I’ve been tangled in a successful family business for over 15 years, and I’ve seen the good and the bad side of working together. Luckily my husband has more than 25 years of family-owned business experience, so we know how to balance our roles and almost always avoid the chaos.
When you start a business, you own it and have control over every decision. Then your business grows, and you need help. Often my clients bring in their husbands, wives, daughters, sons and friends to help grow their company.
It’s a great idea, you should trust your family and close friends—but are they interested in your business? Are they experts at helping in the departments you need help in? Usually they are not. Yes, we can all learn sales, marketing, accounting, human resources, etc., but is your cousin who loves video games best suited to design your website? Absolutely not.
In the last few years, I have identified one huge problem that can easily be solved by asking for help from professional consultants. Sometimes it just takes a simple reorganization or third-party perspective to put your business back on track. Start-ups continue to act like start-ups and never grow up or mature their brand because they are afraid to admit that their son or wife or friend is not the right person for the job.
As your business grows, you need to periodically evaluate your staff, software, office space, resources. Don’t let a friend or family relationship stop your business from growing in a certain area. As a business owner who has co-mingled family with business, chances are your family member/employee is also feeling inadequate in his/her position and is stuck in a rut and afraid to ask for help.
Or, I have seen the other extreme where family members are taking advantage of their position and working less while asking for more pay.
What does this have to do with websites and marketing?

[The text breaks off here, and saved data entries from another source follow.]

Sr 3.079 4.88 16.559

Zr in place of one O atom (Ir12O53Sr24Zr7, charge +3, atomic moments summing to 1 μB), loosely relaxed in r2SCAN:
96
Lattice="9.6668 0 0 4.8334 8.3717 0 0 0 16.6096" pbc="T T T"
O 5.775 1.492 0.447
O 3.278 2.648 0.57
O 5.515 4.224 0.562
Ir 9.684 5.572 0.756
O 8.757 1.21 1.346
Sr 11.485 7.897 1.265
O 1.621 0.055 1.388
O 4.138 6.898 1.356
Zr 4.916 2.743 1.916
Sr 10.926 2.672 2.019
Sr 6.631 5.903 1.977
O 11.281 5.405 2.122
O 9.142 7.074 2.15
O 8.832 4.443 2.266
Ir 14.118 8.254 2.82
O 6.139 1.529 3.322
O 3.396 2.474 3.365
O 5.606 4.124 3.362
Ir 9.825 5.71 3.586
Sr 3.314 5.167 4.006
O 10.12 1.362 4.057
Zr 11.964 8.365 4.141
O 5.29 7.008 4.239
Sr 7.743 8.37 4.161
Sr 8.142 3.211 4.294
Ir 4.987 2.669 4.715
O 10.439 4.252 4.938
O 8.23 5.895 4.932
O 10.962 6.853 4.994
Ir 9.278 0.113 5.47
O 3.989 3.931 6.038
O 4.302 1.301 6.145
O 6.443 2.973 6.176
Sr 1.788 2.471 6.318
Sr 6.092 5.695 6.281
Zr 9.748 5.632 6.385
O 8.966 1.47 6.934
O 13.59 7.155 6.944
O 6.455 8.316 6.903
Sr 6.645 0.473 7.023
Ir 4.847 2.8 7.544
O 10.343 4.146 7.738
O 8.108 5.725 7.729
O 10.605 6.883 7.86
Zr 0.092 0.03 8.351
Sr 3.55 0.005 8.375
Sr 7.902 3.204 8.383
Sr 3.07 5.296 8.356
O 3.233 2.665 8.842
O 5.48 4.275 8.861
O 5.747 1.532 8.952
Ir 9.665 5.569 9.106
O 8.858 1.385 9.696
O 4.096 6.995 9.699
O 1.639 0.06 9.793
Zr 4.809 2.825 10.342
Sr 10.932 2.81 10.438
Sr 6.617 5.889 10.442
O 8.723 4.311 10.492
O 11.226 5.402 10.492
O 9.037 6.999 10.494
Sr 11.429 8.035 10.528
Ir 9.663 0.014 11.048
O 5.785 1.558 11.719
O 3.256 2.601 11.721
O 5.433 4.264 11.715
Ir 9.66 5.566 11.883
Sr 8.094 2.739 12.427
O 5.575 7.064 12.437
O 10.41 1.303 12.465
Sr 3.261 5.629 12.48
Sr 7.943 8.369 12.455
O 12.984 8.37 12.452
Ir 4.827 2.803 13.025
O 10.266 4.106 13.193
O 8.089 5.768 13.188
O 10.619 6.812 13.187
Ir 4.831 8.353 13.853
Sr 6.596 0.335 14.373
O 4.205 1.372 14.415
O 6.395 2.968 14.415
O 3.891 4.056 14.417
Sr 1.782 2.48 14.462
Sr 6.1 5.557 14.469
Zr 9.643 5.546 14.566
O 6.476 8.306 15.108
O 8.934 1.375 15.201
O 13.692 6.982 15.203
Ir 4.835 2.802 15.804
O 10.313 4.095 16.046
O 10.579 6.841 15.954
O 8.069 5.702 16.067
Sr 3.552 0 16.535
Sr 7.907 3.073 16.547
Sr 3.069 5.163 16.523
Zr 4.927 8.336 16.548

Zr in place of one O atom (Ir12O53Sr24Zr7, charge +1, atomic moments summing to 0.7 μB), loosely relaxed in r2SCAN:
96
Lattice="9.6668 0 0 4.8334 8.3717 0 0 0 16.6096" pbc="T T T"
O 5.773 1.475 0.421
O 3.275 2.643 0.543
O 5.524 4.214 0.542
Ir 9.669 5.541 0.765
O 1.704 0.051 1.326
O 8.781 1.284 1.295
O 4.114 6.876 1.313
Sr 11.483 7.884 1.333
Zr 4.908 2.729 1.911
Sr 10.922 2.65 2.046
Sr 6.607 5.915 2.008
O 11.252 5.344 2.122
O 9.123 7.033 2.152
O 8.806 4.413 2.276
Ir 14.158 8.3 2.763
O 6.064 1.516 3.269
O 5.575 4.132 3.333
O 3.383 2.471 3.351
Ir 9.798 5.681 3.599
Sr 3.34 5.279 3.978
O 10.166 1.364 4.112
Zr 11.967 8.368 4.147
O 5.334 7.006 4.186
Sr 7.705 8.37 4.161
Sr 8.163 3.098 4.318
Ir 4.963 2.693 4.7
O 8.213 5.893 4.945
O 10.404 4.24 4.965
O 10.891 6.861 5.035
Ir 9.321 0.069 5.531
O 3.969 3.957 6.026
O 4.285 1.341 6.144
O 6.416 3.032 6.177
Sr 1.765 2.458 6.287
Sr 6.087 5.716 6.256
Zr 9.74 5.643 6.386
Sr 6.646 0.489 6.962
O 8.946 1.494 6.981
O 13.618 7.08 6.996
O 6.538 8.32 6.964
Ir 4.833 2.831 7.535
O 10.353 4.158 7.755
O 8.106 5.73 7.753
O 10.603 6.899 7.881
Zr 0.096 0.03 8.296
Sr 3.574 0.025 8.399
Sr 7.901 3.206 8.384
Sr 3.066 5.299 8.363
O 5.756 1.558 8.936
O 3.231 2.67 8.856
O 5.477 4.291 8.871
Ir 9.668 5.576 9.12
O 8.851 1.378 9.714
O 4.1 7.001 9.718
O 1.634 0.071 9.797
Zr 4.812 2.834 10.329
Sr 10.931 2.799 10.422
Sr 6.609 5.903 10.42
O 8.722 4.313 10.508
O 11.232 5.406 10.511
O 9.044 7.008 10.516
Sr 11.451 8.055 10.494
Ir 9.666 0.017 11.05
O 5.798 1.567 11.699
O 3.258 2.594 11.708
O 5.426 4.276 11.706
Ir 9.664 5.567 11.899
Sr 8.108 2.713 12.427
O 5.588 7.054 12.436
O 10.424 1.313 12.467
Sr 3.275 5.657 12.48
Sr 7.926 8.37 12.456
O 12.975 8.37 12.452
Ir 4.83 2.803 13.009
O 10.257 4.094 13.202
O 8.092 5.777 13.2
O 10.633 6.803 13.209
Ir 4.835 8.351 13.852
Sr 6.619 0.316 14.41
O 4.21 1.364 14.392
O 6.401 2.964 14.395
O 3.89 4.057 14.401
Sr 1.774 2.467 14.485
Sr 6.099 5.569 14.485
Zr 9.646 5.538 14.579
O 6.471 8.297 15.105
O 8.939 1.37 15.184
O 13.686 6.99 15.187
Ir 4.837 2.796 15.787
O 10.31 4.08 16.036
O 10.589 6.815 15.973
O 8.066 5.699 16.052
Sr 7.905 3.071 16.541
Sr 3.067 5.164 16.522
Sr 8.409 8.35 16.509
Zr 4.931 8.338 16.605

Zr in place of one O atom (Ir12O53Sr24Zr7, charge -1, atomic moments summing to 1 μB), loosely relaxed in r2SCAN:
96
Lattice="9.6668 0 0 4.8334 8.3717 0 0 0 16.6096" pbc="T T T"
O 5.784 1.301 0.285
O 3.275 2.467 0.503
O 5.534 4.032 0.545
Ir 9.719 5.409 0.766
O 8.833 1.068 1.309
O 4.318 6.687 1.346
O 6.469 8.31 1.339
Sr 11.661 7.797 1.369
Zr 4.935 2.516 1.906
Sr 10.912 2.58 2.024
O 8.771 4.073 2.036
Sr 6.754 5.734 1.998
O 9.162 6.952 2.035
O 11.363 5.324 2.073
Ir 4.787 8.135 2.792
O 6.207 1.211 2.871
O 3.406 2.257 3.333
O 5.678 3.873 3.293
Ir 10.074 5.922 3.583
Sr 3.548 5.344 4.003
O 5.768 6.762 4
O 9.929 1.37 4.072
Sr 8.016 3.119 4.167
Zr 11.145 8.26 4.363
Sr 7.662 8.289 4.453
Ir 4.942 2.548 4.732
O 8.383 5.795 4.848
O 10.757 4.562 4.976
Ir 8.728 0.164 5.184
O 9.926 7.866 5.899
O 6.363 3.069 6.221
Sr 6.106 5.762 6.207
O 3.966 1.694 6.274
Sr 1.684 2.641 6.256
O 3.964 4.36 6.287
Zr 9.81 5.857 6.356
O 6.499 8.281 6.838
O 9.051 1.607 6.897
O 13.404 7.302 6.861
Sr 6.713 0.661 7.231
Ir 4.775 3.012 7.589
O 8.16 5.837 7.72
O 10.34 4.267 7.777
Zr 0.104 0.109 8.127
O 10.74 6.94 8.111
Sr 3.586 0.067 8.277
Sr 7.949 3.338 8.324
Sr 12.705 5.403 8.334
O 3.187 2.873 8.915
O 5.568 1.584 9.005
O 5.579 4.355 8.96
Ir 9.659 5.622 9.176
O 8.788 1.393 9.618
O 4.152 7.074 9.585
O 1.61 0.171 9.686
Sr 10.909 2.832 10.403
Zr 4.785 2.917 10.356
Sr 6.613 5.956 10.408
O 8.665 4.324 10.537
Sr 11.419 8.055 10.488
O 11.215 5.415 10.567
O 9.023 7.044 10.59
Ir 9.654 0.054 10.972
O 5.81 1.601 11.685
O 3.224 2.628 11.736
O 5.43 4.322 11.793
Ir 9.642 5.557 11.941
O 5.601 7.076 12.345
Sr 8.084 2.684 12.404
O 12.978 8.332 12.415
O 10.391 1.292 12.461
Sr 12.908 5.632 12.527
Sr 7.921 8.353 12.462
Ir 4.821 2.788 13.014
O 10.241 4.054 13.207
O 8.108 5.797 13.274
O 10.655 6.75 13.251
Ir 4.834 8.286 13.808
O 4.196 1.278 14.336
Sr 6.616 0.267 14.447
O 6.414 2.899 14.376
O 3.862 4.004 14.422
Sr 1.783 2.407 14.469
Sr 6.107 5.47 14.457
Zr 9.673 5.469 14.635
O 4.011 6.885 15.141
O 6.482 8.217 15.081
O 8.933 1.259 15.183
Ir 4.832 2.679 15.755
O 10.356 3.95 16.026
O 10.636 6.745 16.004
O 8.084 5.57 16.079
Sr 7.916 2.936 16.589
Sr 3.128 5.047 16.566
Zr 4.942 8.199 16.556
Sr 8.43 8.238 16.55

Zr in place of one O atom (Ir12O53Sr24Zr7, charge -3, atomic moments summing to 1 μB), loosely relaxed in r2SCAN:
96
Lattice="9.6668 0 0 4.8334 8.3717 0 0 0 16.6096" pbc="T T T"
Zr 5.029 8.217 0.019
O 5.841 1.275 0.211
O 3.378 2.44 0.486
O 5.582 3.995 0.593
Ir 9.728 5.379 0.731
O 8.917 1.118 1.349
Sr 11.75 7.707 1.333
O 4.364 6.735 1.415
O 6.568 8.348 1.356
Sr 11.008 2.605 1.945
Zr 5.047 2.444 1.997
O 8.773 4.029 1.987
O 9.128 6.913 1.979
O 11.329 5.286 2.071
Sr 6.78 5.71 2.175
O 6.377 1.085 2.686
Ir 4.786 8.209 2.879
O 3.435 2.412 3.306
O 5.853 3.76 3.338
Ir 9.923 5.833 3.56
O 10.341 1.443 3.957
Sr 8.119 2.674 4.036
Sr 3.346 5.002 4.003
O 5.596 6.773 4.127
Zr 10.792 8.218 4.249
Sr 2.65 0.023 4.553
Ir 4.949 2.52 4.763
O 8.258 5.763 4.819
Ir 13.149 7.759 4.92
O 10.629 4.521 4.964
O 9.658 7.861 5.914
O 6.324 3.064 6.247
Sr 6.069 5.696 6.213
O 3.856 1.753 6.304
Sr 1.554 2.64 6.261
Zr 9.725 5.869 6.314
O 3.872 4.456 6.358
O 13.378 7.383 6.928
O 6.437 8.3 6.869
Sr 6.69 0.708 7.042
O 9.05 1.762 7.08
Ir 4.717 3.061 7.594
O 8.116 5.864 7.749
O 10.321 4.345 7.786
Zr 9.72 0.196 8.118
O 10.711 7.003 8.077
Sr 3.576 0.104 8.219
Sr 12.659 5.469 8.34
Sr 7.91 3.371 8.377
O 5.594 1.618 8.95
O 3.155 2.931 8.953
O 5.567 4.399 8.955
Ir 9.645 5.69 9.172
O 4.134 7.127 9.639
O 1.593 0.241 9.704
O 8.752 1.456 9.794
Zr 4.787 2.941 10.315
Sr 10.908 2.87 10.415
Sr 6.604 6.019 10.368
Sr 11.452 8.116 10.421
O 8.658 4.396 10.547
O 11.221 5.466 10.556
O 9.035 7.105 10.613
Ir 9.672 0.076 11.029
O 5.814 1.623 11.654
O 3.238 2.67 11.745
O 5.446 4.345 11.755
Ir 9.666 5.602 11.939
Sr 8.1 2.67 12.328
O 5.64 7.075 12.385
Sr 3.105 0.009 12.45
O 0.756 1.297 12.52
Sr 3.286 5.672 12.482
O 12.998 8.337 12.467
Ir 4.855 2.817 12.995
O 10.247 4.048 13.166
O 8.146 5.86 13.28
O 10.719 6.743 13.266
Ir 4.871 8.28 13.863
O 4.245 1.296 14.306
O 6.478 2.915 14.327
O 3.902 4.04 14.41
Sr 6.65 0.28 14.469
Sr 1.845 2.423 14.453
Sr 6.15 5.478 14.46
Zr 9.713 5.456 14.618
O 6.534 8.235 15.105
O 8.975 1.237 15.244
O 4.092 6.878 15.227
Ir 4.898 2.69 15.738
O 10.422 3.932 16
O 8.112 5.539 16.031
O 10.664 6.723 15.984
Sr 8.491 8.239 16.55
Sr 7.922 2.928 16.59
Sr 3.216 5.013 16.604

Zr in place of one O atom (Ir12O53Sr24Zr7, charge -5, atomic moments summing to 0.7 μB), loosely relaxed in r2SCAN:
96
Lattice="9.6668 0 0 4.8334 8.3717 0 0 0 16.6096" pbc="T T T"
Sr 7.828 2.727 0.038
O 5.746 1.146 0.136
Zr 4.985 8.059 0.108
O 3.298 2.34 0.462
O 5.533 3.846 0.529
Ir 9.616 5.252 0.716
O 4.367 6.446 1.145
Sr 11.596 7.549 1.278
O 6.585 8.267 1.328
O 8.802 0.844 1.406
O 8.674 3.886 1.924
O 9.068 6.844 1.911
Zr 5.011 2.337 1.991
Sr 10.837 2.422 2.024
O 11.219 5.146 2.047
Sr 6.672 5.609 1.997
O 6.394 1.06 2.573
Ir 14.073 7.744 3.005
O 5.787 3.722 3.249
O 3.449 2.236 3.341
Ir 9.876 5.902 3.552
Sr 3.346 5.022 4.024
O 5.485 6.379 4.023
Sr 2.531 0.025 4.207
Zr 11.814 8.32 4.154
O 10.329 1.967 4.282
Sr 8.189 3.321 4.281
Ir 5.042 2.483 4.736
O 8.278 6.141 4.937
O 10.563 4.622 5.034
Ir 9.233 0.611 5.304
O 11.32 7.197 5.767
O 6.375 3.23 6.25
Sr 1.814 2.782 6.323
Sr 5.982 5.929 6.28
Zr 9.83 6.024 6.301
O 4.204 1.535 6.366
O 3.809 4.489 6.393
O 13.647 7.521 6.9
O 1.746 0.121 6.952
Sr 6.736 0.814 6.992
O 9.178 1.924 7.146
Ir 4.765 3.121 7.577
O 10.337 4.528 7.765
O 8.108 6.037 7.83
Zr 9.809 0.319 8.19
O 10.541 7.249 8.16
Sr 7.904 3.503 8.336
Sr 12.63 5.668 8.252
Sr 3.578 0.237 8.406
O 5.726 1.786 8.944
O 3.148 2.939 8.892
O 5.445 4.563 8.927
Ir 9.627 5.802 9.204
O 13.763 7.256 9.609
O 1.618 0.273 9.82
O 8.795 1.574 9.819
Zr 4.77 3.024 10.279
Sr 10.897 2.964 10.436
Sr 6.582 6.056 10.377
Sr 11.446 8.176 10.408
O 8.649 4.426 10.517
O 11.237 5.541 10.591
O 8.999 7.145 10.688
Ir 9.637 0.133 11.047
O 5.811 1.688 11.585
O 3.226 2.645 11.672
O 5.409 4.368 11.766
Ir 9.637 5.592 11.947
Sr 8.056 2.685 12.313
O 5.561 7.069 12.347
O 8.095 0.005 12.455
Sr 7.834 8.359 12.469
O 10.403 1.3 12.558
Sr 12.894 5.693 12.589
Ir 4.809 2.787 12.954
O 10.249 4.011 13.128
O 8.058 5.729 13.238
O 10.641 6.696 13.312
Ir 4.808 8.241 13.859
O 4.178 1.234 14.217
O 6.418 2.84 14.305
O 3.825 3.951 14.388
Sr 6.623 0.204 14.496
Sr 1.76 2.322 14.517
Sr 6.068 5.409 14.488
Zr 9.609 5.351 14.62
O 3.96 6.804 15.088
O 6.463 8.096 15.078
O 8.944 1.123 15.298
Ir 4.816 2.58 15.698
O 10.287 3.808 15.969
O 7.998 5.429 16.013
O 10.555 6.594 15.952
Sr 8.429 8.152 16.504
Sr 3.083 4.863 16.576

Everything. If your business is not functioning properly with the right decision makers and expertise in place, your prospects and customers will know it. These are extreme cases but they are right here in the Airpark.
I’ve helped companies that had 10 versions of their logo, three different websites without brand continuity, disagreement in pricing, crappy packaging and overall the companies were not working as a cohesive unit. Your customer needs to trust that your business is working smoothly and that you have your act together. Otherwise, they will shop elsewhere.
Don’t just start firing your family! Take a look at your leadership skills: you might be the problem; You might need to hire a CEO to manage you. But if that’s not the case and you have a good sense of leadership and business, take control of your brand. It’s your money, isn’t it?
Evaluate your team, look at your weaknesses and strengths, try calling your phone system, check out your website on an iPad, Google it, see if you exist to the searching public. If you look at your brand through the eyes of a new prospect, you should immediately see what needs to be fixed. And, if you realize your business needs help, make sure you get it.